TEXT PROVIDED START

What the American public needs to hear is that regulation is the problem and that the “unfettered market” is the only way to break out of the business cycle. All that is required is a gold coin system of money and for the rule of law to be applied to banking whereby demand deposits are held as reserves in the bank. The economics of gold would regulate the money supply and the interest rate would regulate the amount of demand and time deposits as well as borrowing and lending. No government regulation is required. There is no systemic or macroeconomic risk and the market eliminates the business cycle.

The only requirement is the legal recognition of the statement in the US Constitution that gold and silver are money. The market can handle everything else.


Chris September 21, 2008 at 2:55 pm

You can’t have the biggest government on the planet and “unfettered competition.”

It’s either one or the other.

Evidently, many people seem to think we have both.

Stranger September 21, 2008 at 3:49 pm

The problem with regulation, as with all social problems, is whether we should have private regulation or public regulation. Public regulation clearly failed to run the financial system. It is time to try private regulation.

Walt D. September 21, 2008 at 6:23 pm

Austrian Economics in the Los Angeles Times of all places?

“The last thing we need is to slap more rules on the system. . . . From time to time, businesses fail and the worst thing a government can do is to bail them out because that just passes the cost on to the taxpayer and creates a moral hazard.”

Perhaps you’re getting the message across!

Bruce Koerber September 21, 2008 at 7:33 pm

Regulation is another term for intervention. For some reason using the term ‘regulation’ is more acceptable, a sugar coating. The indoctrination that has been going on for 5-6 generations even refers to ‘regulation’ as a good thing.

TEXT PROVIDED END

**TRY IT:**
Please check each statement against the comments on regulation above, answering yes if it agrees with them or no if it does not, and quote the deciding words exactly: (a) the market does away with the business cycle; (b) public regulation succeeded in running the financial system; (c) regulation and intervention are two terms for the same thing.

SOURCE DATA START

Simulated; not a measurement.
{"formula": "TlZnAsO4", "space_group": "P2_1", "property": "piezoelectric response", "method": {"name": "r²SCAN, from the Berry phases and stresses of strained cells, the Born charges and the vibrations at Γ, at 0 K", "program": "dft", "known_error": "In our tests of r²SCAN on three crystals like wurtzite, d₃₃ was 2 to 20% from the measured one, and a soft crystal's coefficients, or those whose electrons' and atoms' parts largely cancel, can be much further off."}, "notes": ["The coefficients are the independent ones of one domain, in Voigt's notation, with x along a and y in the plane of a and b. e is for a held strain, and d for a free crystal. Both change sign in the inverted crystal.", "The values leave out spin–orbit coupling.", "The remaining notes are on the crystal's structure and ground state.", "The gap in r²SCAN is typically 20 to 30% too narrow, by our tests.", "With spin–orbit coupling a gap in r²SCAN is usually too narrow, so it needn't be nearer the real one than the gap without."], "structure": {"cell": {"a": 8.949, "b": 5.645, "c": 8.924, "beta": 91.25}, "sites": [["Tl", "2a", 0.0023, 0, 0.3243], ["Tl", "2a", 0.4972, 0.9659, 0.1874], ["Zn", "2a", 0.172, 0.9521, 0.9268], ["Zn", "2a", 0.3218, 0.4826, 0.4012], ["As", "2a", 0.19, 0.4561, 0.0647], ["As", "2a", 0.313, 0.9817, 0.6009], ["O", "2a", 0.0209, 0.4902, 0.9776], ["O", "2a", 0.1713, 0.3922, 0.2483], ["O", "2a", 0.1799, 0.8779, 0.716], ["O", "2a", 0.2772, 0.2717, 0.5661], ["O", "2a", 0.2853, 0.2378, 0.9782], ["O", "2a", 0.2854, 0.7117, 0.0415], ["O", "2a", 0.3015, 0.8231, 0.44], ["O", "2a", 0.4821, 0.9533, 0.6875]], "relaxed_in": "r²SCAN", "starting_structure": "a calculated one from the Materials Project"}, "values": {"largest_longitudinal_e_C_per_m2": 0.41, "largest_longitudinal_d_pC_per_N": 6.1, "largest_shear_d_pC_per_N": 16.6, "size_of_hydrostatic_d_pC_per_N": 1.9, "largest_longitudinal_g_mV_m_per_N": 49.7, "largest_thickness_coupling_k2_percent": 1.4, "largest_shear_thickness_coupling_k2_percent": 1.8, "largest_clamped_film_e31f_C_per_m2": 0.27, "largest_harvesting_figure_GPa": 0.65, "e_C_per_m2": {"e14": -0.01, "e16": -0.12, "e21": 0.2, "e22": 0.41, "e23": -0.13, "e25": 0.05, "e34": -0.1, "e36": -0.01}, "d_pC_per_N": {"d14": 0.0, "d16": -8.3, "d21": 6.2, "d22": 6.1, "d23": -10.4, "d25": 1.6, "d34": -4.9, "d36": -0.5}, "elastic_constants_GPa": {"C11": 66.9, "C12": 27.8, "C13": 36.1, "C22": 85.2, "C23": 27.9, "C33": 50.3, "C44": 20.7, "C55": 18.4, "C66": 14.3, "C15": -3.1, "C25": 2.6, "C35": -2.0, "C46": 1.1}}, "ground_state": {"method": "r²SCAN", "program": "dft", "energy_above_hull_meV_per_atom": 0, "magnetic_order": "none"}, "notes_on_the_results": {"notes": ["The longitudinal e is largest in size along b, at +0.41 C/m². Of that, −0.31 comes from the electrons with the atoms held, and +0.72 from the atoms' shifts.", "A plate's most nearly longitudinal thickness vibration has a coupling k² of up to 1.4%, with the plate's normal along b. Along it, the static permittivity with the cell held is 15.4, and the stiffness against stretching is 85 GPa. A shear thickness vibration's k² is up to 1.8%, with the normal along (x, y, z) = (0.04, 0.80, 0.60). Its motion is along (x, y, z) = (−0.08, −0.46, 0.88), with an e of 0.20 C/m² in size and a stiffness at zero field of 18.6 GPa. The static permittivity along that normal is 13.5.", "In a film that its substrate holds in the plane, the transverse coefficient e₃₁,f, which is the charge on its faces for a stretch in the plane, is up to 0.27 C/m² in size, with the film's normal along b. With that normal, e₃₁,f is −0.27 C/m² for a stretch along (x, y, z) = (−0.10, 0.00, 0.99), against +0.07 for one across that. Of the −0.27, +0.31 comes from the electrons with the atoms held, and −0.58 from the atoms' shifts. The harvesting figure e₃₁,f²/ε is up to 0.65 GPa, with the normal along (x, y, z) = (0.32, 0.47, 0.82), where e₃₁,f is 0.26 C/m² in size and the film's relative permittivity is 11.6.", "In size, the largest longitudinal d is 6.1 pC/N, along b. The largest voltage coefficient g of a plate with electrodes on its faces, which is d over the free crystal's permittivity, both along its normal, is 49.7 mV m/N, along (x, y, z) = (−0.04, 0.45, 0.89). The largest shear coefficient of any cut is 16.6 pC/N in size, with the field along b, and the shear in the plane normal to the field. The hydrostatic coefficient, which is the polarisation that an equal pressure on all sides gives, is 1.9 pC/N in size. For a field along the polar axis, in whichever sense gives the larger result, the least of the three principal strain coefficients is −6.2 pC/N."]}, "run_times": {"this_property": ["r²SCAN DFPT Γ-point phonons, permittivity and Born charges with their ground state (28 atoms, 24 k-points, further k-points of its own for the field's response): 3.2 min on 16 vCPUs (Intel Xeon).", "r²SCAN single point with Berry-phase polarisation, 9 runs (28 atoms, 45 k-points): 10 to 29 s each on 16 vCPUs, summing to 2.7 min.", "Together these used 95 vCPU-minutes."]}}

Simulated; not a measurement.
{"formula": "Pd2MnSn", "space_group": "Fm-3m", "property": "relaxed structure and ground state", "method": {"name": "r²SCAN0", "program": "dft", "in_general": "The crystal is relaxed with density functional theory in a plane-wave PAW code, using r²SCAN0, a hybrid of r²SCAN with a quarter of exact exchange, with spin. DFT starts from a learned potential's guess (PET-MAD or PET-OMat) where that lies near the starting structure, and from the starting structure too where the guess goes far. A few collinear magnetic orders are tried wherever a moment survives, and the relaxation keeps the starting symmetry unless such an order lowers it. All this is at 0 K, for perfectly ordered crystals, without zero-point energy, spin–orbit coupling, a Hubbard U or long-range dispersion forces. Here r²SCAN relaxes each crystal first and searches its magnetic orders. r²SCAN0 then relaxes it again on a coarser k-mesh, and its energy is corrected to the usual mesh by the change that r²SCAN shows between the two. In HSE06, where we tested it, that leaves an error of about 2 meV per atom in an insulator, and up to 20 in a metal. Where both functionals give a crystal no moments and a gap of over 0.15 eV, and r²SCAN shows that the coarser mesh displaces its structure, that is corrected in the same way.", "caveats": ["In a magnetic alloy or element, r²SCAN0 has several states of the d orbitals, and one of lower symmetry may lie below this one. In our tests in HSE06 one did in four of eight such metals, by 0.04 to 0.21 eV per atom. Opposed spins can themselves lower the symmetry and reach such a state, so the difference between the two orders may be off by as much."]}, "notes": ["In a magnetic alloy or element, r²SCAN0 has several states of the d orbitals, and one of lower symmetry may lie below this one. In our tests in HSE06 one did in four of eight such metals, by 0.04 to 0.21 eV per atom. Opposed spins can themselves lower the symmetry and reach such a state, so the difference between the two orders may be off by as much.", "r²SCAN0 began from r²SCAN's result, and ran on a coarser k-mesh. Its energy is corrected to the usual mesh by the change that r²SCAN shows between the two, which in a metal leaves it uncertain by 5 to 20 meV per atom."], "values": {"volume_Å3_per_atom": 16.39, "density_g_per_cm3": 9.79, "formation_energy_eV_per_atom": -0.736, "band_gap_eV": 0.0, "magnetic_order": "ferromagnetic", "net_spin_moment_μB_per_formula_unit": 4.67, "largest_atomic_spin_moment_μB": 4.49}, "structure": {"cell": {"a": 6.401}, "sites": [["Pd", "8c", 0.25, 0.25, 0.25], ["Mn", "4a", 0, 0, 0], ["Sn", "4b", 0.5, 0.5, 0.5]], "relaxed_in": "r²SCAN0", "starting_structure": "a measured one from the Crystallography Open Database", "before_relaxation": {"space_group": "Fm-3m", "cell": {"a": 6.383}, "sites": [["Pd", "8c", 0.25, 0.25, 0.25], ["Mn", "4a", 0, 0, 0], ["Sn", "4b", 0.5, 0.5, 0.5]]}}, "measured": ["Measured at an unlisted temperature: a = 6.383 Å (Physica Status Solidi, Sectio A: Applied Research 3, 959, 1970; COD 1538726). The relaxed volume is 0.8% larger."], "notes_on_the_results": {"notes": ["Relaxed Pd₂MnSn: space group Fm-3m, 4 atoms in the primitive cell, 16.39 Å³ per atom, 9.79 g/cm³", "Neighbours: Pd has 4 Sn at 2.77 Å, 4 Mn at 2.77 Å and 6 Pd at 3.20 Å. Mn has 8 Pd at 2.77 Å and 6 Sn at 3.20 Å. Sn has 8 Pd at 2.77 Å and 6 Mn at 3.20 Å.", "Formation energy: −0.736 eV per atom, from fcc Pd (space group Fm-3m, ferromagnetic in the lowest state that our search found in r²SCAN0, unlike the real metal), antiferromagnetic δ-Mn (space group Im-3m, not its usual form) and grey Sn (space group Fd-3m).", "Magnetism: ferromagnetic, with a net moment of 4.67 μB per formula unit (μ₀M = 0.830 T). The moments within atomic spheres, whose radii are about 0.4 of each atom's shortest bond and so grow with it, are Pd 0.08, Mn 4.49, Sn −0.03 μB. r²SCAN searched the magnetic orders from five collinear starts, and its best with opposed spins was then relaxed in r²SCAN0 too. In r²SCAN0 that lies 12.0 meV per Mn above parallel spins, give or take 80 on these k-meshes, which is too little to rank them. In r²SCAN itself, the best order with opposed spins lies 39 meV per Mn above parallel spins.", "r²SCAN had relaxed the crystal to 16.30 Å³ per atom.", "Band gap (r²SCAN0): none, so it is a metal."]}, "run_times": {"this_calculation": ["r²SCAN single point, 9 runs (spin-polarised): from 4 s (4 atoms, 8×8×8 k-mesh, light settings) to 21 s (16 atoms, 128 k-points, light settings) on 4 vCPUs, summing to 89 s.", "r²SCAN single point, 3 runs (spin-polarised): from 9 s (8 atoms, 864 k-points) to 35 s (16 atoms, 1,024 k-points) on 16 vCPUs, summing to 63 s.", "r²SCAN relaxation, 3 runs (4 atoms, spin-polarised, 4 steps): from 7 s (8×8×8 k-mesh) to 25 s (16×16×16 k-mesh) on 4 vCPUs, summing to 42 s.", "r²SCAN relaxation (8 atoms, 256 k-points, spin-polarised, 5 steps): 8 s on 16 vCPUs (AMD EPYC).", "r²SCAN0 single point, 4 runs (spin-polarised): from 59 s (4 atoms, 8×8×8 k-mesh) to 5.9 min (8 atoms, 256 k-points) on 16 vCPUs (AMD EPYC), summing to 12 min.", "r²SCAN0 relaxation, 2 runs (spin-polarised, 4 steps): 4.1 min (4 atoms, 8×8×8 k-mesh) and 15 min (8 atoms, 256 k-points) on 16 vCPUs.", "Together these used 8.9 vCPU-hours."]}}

SOURCE DATA END

**ANSWER SPACE:**
(a) Yes: "the market eliminates the business cycle"
(b) No: "Public regulation clearly failed to run the financial system."
(c) Yes: "Regulation is another term for intervention."